Every line with the string "smallest" must be copied from the entries below.
***** Exercise material
{"compound": "Pt2AuAg", "space_group": "Pmm2", "method": "SevenNet-0 (machine-learned potential)", "lowest optical phonon at the zone centre (negative if imaginary) [cm⁻¹]": 44.69}
{"compound": "BaPbOS", "space_group": "R3m", "system": "uniaxial [0001] strain of +2%, laterally clamped", "method": "PBE", "calculated smallest direct gap [eV]": 1.961}
{"compound": "WCu", "space_group": "Pm-3m", "method": "PBE", "remark": "doubtful: the cell is unstable against strain in DFT", "elastic constant C11 [GPa]": 44.03, "elastic constant C12 [GPa]": 329.9, "elastic constant C44 [GPa]": 127.6}
{"compound": "ScGe2NbO8", "space_group": "I-4", "system": "-1% uniaxial strain along [001]", "method": "PBEsol", "remark": "doubtful", "hole mass (harmonic mean over directions) [m_e]": 4.029}
{"compound": "CrNbN2", "space_group": "P4/mmm", "method": "PW91", "density of states within about 0.2 eV of the Fermi level [states/eV per atom]": 0.443, "mean Fermi velocity [10⁵ m/s]": 6.088, "spin polarisation near the Fermi level [%]": 4.97, "largest spin moment on one atom [μB]": 2.648}
{"compound": "Zr3NbTi4Si8", "space_group": "Pmm2", "method": "r2SCAN", "density of states within about 0.4 eV of the Fermi level [states/eV per atom]": 0.518}
{"compound": "TiCoGe2Si2", "space_group": "R3m", "method": "MACE-MPA-0 (machine-learned potential)", "remark": "without LO-TO splitting", "top optical phonon [cm⁻¹]": 385}
{"compound": "TaMoS3Se", "space_group": "P3m1", "method": "PBE+D3(BJ)", "energy of formation [eV per atom]": -1.00}
{"compound": "AgInW2O8", "space_group": "P2", "method": "PBE+U", "remark": "doubtful", "mean electron mass [electron masses]": 2.18}
{"compound": "Ag2TaSbO6", "space_group": "R-3", "system": "+3.6% shear strain between [1-100] and [0001]", "method": "PBE", "mean distance to the nearest neighbour [Å]": 2.084, "shortest distance from Sb to its first shell of neighbours [Å]": 1.999, "longest distance from Sb to its first shell of neighbours [Å]": 2.036}
{"compound": "Ta2O5", "space_group": "Cmmm", "system": "biaxial ε∥ = +0.8%, (001) plane", "method": "PBEsol", "lowest optical phonon at the zone centre (negative if imaginary) [cm⁻¹]": 20.24}
{"compound": "LaPtSn", "space_group": "F-43m", "method": "SCAN", "density of states within about 0.2 eV of the Fermi level [states/eV per atom]": 1.872, "mean Fermi velocity [10⁵ m/s]": 1.677}
{"compound": "NaGdO2", "space_group": "I41/amd", "system": "biaxial ε∥ = +2%, (001) plane", "method": "PBE", "net moment [μB per atom]": 1.75}
{"compound": "LaZn2", "space_group": "Imma", "system": "at 6 GPa", "method": "PBE", "density of states within about 0.2 eV of the Fermi level [states/eV per atom]": 0.641}
{"compound": "NbWS2Se2", "space_group": "P-6m2", "method": "LDA", "density of states within about 0.2 eV of the Fermi level [states/eV per atom]": 0.488}
{"compound": "Al3NPAs", "space_group": "P3m1", "method": "MACE-MPA-0 (machine-learned potential)", "volume [Å³ per atom]": 17.8}
{"compound": "K3TaO8", "space_group": "I-42m", "system": "biaxial ε∥ = +1.5%, (001) plane", "method": "PBEsol", "volume [Å³ per atom]": 15.3}
{"compound": "Pb4SnSe5", "space_group": "I4/mmm", "system": "+2% biaxial strain parallel to (001), zero out-of-plane strain", "method": "RPBE", "energy relative to the unstrained cell [meV/atom]": 8.308, "mean in-plane stress, positive in tension [GPa]": 1.973}
{"compound": "OsPAs", "space_group": "Pmn21", "method": "PET-MAD-S 1.6 (machine-learned potential)", "volume [Å³ per atom]": 16.0}
{"compound": "Ag2CuSn", "space_group": "P-6m2", "system": "at 12 gigapascals", "method": "PBEsol", "density of states within about 0.2 eV of the Fermi level [states/eV per atom]": 0.307}
{"compound": "ordered Ge0.5Si0.5O2", "space_group": "Cmmm", "method": "PBE", "energy of formation [eV per atom]": -2.00}
{"compound": "NaCl-type HgTe", "system": "initially in the B1 phase", "method": "LDA", "remark": "doubtful: it includes the strain energy of another functional's geometry", "energy relative to the P3121 structure [meV/atom]": -6.99}
{"compound": "antifluorite K2PtBr6", "system": "biaxial ε∥ = -1.5%, (001) plane", "method": "LDA", "lowest optical phonon at the zone centre (negative if imaginary) [cm⁻¹]": -43.26}
{"compound": "Sr3Fe2O5Br2", "space_group": "I4/mmm", "method": "LDA", "net moment [μB per atom]": 0.57}
{"compound": "ordered MoS0.75Se1.25", "space_group": "P3m1", "system": "P3m1 atomic arrangement with 25% mixed pairs", "method": "PBE+D3(BJ)", "calculated band gap [eV]": 0.31}
{"compound": "ordered Ge0.5Si2.5N4", "space_group": "R-3m", "system": "biaxial ε∥ = +2.4%, (0001) plane", "method": "SevenNet-0+D3(BJ) (machine-learned potential)", "energy relative to the unstrained cell [meV/atom]": 23.26, "mean in-plane stress, positive in tension [GPa]": 16.97}
{"compound": "zincblende ZnS", "space_group": "F-43m", "method": "PBEsol", "Poisson's ratio (Hill average)": 0.308, "longitudinal speed of sound in a polycrystal [km/s]": 5.474, "transverse speed of sound in a polycrystal [km/s]": 2.884, "elastic Debye temperature [K]": 358.6, "measured": "Poisson's ratio 0.29 (sphalerite, CVD material), longitudinal speed of sound 5.36 km/s (sphalerite), transverse speed of sound 2.56 km/s (sphalerite, mean value for mineral), Debye temperature 339 K (zincblende, calorimetric, low-temperature limit)"}
{"compound": "ordered Mg0.25Zn0.75O", "space_group": "I-42m", "system": "+3% biaxial strain parallel to (100), zero out-of-plane strain", "method": "PBE", "lowest optical phonon at the zone centre (negative if imaginary) [cm⁻¹]": 135.8}
{"compound": "Ba2TiSnO6", "space_group": "Pmm2", "system": "at 9 gigapascals", "method": "PET-MAD-S 1.6+D3(BJ) (machine-learned potential)", "volume [Å³ per atom]": 12.7}
{"compound": "In2AlP3", "space_group": "P3m1", "system": "+0.8% [0001] uniaxial strain", "method": "HSE06", "calculated smallest direct gap [eV]": 1.840}
{"compound": "LaAsTe3", "space_group": "P21/m", "system": "+3% [100] uniaxial strain", "method": "PBE", "calculated band gap [eV]": 0.00}
{"compound": "α-cristobalite SiO2", "method": "PBEsol", "lowest optical phonon at the zone centre (negative if imaginary) [cm⁻¹]": 45.13, "mean electronic relative permittivity": 2.253, "long-wavelength refractive index (mean over directions)": 1.501, "birefringence (extraordinary less ordinary index)": -0.004, "measured": "electronic permittivity 2.2 (along c), refractive index 1.487 (low-cristobalite, at 589 nm, 298 K, synthetic, mean index, white light, immersion), size of the birefringence 0.003 (α-cristobalite, at 589 nm, approximate value)"}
**********
Exercise solution >>
{"compound": "BaPbOS", "space_group": "R3m", "system": "uniaxial [0001] strain of +2%, laterally clamped", "method": "PBE", "calculated smallest direct gap [eV]": 1.961}
{"compound": "In2AlP3", "space_group": "P3m1", "system": "+0.8% [0001] uniaxial strain", "method": "HSE06", "calculated smallest direct gap [eV]": 1.840}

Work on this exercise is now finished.